Work instruction.
After finding the line with "Q: What does r2SCAN+rVV10" in the entries below, retype exactly each line from there through the line with "Answer: E_form -0.54 eV atom⁻¹", including that final line.

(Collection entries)
■ ■ ■ ■

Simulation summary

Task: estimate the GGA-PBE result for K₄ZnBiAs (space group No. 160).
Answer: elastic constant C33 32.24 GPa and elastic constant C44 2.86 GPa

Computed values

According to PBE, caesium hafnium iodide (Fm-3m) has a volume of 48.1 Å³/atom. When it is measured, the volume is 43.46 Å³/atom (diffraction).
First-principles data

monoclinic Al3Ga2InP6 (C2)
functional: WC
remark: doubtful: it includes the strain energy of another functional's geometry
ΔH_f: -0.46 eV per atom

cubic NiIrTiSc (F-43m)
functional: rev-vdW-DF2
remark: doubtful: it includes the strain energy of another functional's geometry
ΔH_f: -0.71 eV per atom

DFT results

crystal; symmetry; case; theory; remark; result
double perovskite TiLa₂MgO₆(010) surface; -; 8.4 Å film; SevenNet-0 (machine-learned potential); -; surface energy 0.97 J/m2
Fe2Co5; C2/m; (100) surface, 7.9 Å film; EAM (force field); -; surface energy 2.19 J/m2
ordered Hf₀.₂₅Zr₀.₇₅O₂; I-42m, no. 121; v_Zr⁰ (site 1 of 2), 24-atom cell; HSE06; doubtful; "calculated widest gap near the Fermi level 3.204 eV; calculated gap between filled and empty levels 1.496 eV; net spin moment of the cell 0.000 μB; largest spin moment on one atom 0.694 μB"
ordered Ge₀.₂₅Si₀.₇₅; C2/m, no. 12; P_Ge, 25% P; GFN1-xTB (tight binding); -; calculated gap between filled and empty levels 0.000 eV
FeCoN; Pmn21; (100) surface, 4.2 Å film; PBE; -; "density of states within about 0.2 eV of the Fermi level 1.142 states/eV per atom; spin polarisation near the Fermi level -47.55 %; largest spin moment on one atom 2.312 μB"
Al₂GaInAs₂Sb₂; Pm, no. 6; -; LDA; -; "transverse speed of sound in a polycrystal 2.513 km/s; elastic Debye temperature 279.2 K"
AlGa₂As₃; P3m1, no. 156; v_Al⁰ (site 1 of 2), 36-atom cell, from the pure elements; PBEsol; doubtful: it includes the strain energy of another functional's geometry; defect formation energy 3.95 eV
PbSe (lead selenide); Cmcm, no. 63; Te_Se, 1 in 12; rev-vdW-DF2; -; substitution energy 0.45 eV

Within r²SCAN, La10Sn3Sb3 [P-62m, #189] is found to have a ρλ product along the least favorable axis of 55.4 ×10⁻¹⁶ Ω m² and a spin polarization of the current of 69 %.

■ ■ ■ ■

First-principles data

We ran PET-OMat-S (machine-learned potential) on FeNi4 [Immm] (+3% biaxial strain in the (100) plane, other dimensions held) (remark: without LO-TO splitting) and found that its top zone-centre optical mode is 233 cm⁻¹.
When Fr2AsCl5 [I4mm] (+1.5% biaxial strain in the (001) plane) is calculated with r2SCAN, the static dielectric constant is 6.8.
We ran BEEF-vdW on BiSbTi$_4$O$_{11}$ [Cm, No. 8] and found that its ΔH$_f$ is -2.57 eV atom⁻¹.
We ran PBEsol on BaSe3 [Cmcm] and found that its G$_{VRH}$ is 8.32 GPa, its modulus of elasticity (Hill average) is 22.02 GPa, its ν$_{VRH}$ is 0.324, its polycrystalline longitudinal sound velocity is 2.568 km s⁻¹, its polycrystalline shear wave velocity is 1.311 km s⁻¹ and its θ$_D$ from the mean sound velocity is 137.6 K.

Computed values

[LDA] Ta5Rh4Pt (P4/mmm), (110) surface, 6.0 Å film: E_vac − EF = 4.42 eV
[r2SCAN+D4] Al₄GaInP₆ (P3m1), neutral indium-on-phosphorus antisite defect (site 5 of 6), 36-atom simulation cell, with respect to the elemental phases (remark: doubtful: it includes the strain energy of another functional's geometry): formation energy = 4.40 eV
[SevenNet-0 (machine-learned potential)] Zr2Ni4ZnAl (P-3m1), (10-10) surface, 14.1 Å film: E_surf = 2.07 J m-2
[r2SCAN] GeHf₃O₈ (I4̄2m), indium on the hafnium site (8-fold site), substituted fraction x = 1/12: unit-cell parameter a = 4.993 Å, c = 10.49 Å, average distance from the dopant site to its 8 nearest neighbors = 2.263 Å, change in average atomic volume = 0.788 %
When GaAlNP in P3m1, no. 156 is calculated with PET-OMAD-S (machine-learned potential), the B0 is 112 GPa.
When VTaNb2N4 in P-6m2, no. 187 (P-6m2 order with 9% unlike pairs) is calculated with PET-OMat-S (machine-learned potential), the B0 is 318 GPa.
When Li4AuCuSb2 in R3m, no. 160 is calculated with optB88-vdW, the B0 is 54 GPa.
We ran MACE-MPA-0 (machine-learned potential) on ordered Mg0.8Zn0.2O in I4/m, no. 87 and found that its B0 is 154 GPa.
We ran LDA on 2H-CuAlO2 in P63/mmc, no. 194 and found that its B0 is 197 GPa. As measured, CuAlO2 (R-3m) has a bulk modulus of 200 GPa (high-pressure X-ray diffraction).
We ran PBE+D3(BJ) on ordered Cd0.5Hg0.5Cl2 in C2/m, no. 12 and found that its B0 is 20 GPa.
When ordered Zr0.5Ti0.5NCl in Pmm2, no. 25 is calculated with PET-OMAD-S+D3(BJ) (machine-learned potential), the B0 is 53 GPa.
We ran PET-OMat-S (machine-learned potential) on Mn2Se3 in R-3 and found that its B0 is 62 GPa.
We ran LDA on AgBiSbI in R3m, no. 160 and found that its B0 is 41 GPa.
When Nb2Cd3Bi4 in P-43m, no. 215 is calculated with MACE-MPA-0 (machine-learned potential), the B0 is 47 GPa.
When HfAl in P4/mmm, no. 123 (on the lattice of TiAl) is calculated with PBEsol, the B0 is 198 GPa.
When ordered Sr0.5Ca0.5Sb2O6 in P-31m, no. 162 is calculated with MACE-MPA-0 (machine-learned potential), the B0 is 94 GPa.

■ ■ ■ ■

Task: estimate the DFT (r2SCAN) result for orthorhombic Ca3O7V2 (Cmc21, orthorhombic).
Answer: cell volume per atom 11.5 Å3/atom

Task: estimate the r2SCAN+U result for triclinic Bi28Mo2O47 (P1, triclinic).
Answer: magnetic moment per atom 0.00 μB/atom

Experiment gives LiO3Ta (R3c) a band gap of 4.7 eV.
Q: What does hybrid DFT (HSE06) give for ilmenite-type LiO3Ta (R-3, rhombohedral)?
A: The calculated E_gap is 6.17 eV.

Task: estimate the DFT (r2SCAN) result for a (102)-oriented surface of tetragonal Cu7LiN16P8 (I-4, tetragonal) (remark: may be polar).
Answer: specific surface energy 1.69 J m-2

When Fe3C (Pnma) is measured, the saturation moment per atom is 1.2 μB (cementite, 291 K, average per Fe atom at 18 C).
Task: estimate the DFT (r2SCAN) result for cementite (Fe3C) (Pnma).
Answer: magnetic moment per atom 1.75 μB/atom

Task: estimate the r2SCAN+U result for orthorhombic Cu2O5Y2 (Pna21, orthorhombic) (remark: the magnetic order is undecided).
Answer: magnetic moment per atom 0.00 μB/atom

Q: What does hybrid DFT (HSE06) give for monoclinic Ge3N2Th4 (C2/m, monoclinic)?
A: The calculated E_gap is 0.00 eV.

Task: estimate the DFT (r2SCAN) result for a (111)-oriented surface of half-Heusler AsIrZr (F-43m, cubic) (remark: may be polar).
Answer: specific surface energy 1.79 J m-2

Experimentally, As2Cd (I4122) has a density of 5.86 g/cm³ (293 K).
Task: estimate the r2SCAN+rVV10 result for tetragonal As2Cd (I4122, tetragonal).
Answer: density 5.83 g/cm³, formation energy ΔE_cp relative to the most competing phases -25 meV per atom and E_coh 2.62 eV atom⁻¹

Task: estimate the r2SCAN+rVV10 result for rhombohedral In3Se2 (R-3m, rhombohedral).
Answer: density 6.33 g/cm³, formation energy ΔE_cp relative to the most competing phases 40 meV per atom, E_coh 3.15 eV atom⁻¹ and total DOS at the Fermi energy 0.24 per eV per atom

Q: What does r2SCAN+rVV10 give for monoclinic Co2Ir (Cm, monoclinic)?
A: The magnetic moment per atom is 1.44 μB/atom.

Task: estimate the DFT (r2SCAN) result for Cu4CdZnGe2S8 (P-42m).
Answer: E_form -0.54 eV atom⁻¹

■ ■ ■ ■

Written solution.
Q: What does r2SCAN+rVV10 give for monoclinic Co2Ir (Cm, monoclinic)?
A: The magnetic moment per atom is 1.44 μB/atom.

Task: estimate the DFT (r2SCAN) result for Cu4CdZnGe2S8 (P-42m).
Answer: E_form -0.54 eV atom⁻¹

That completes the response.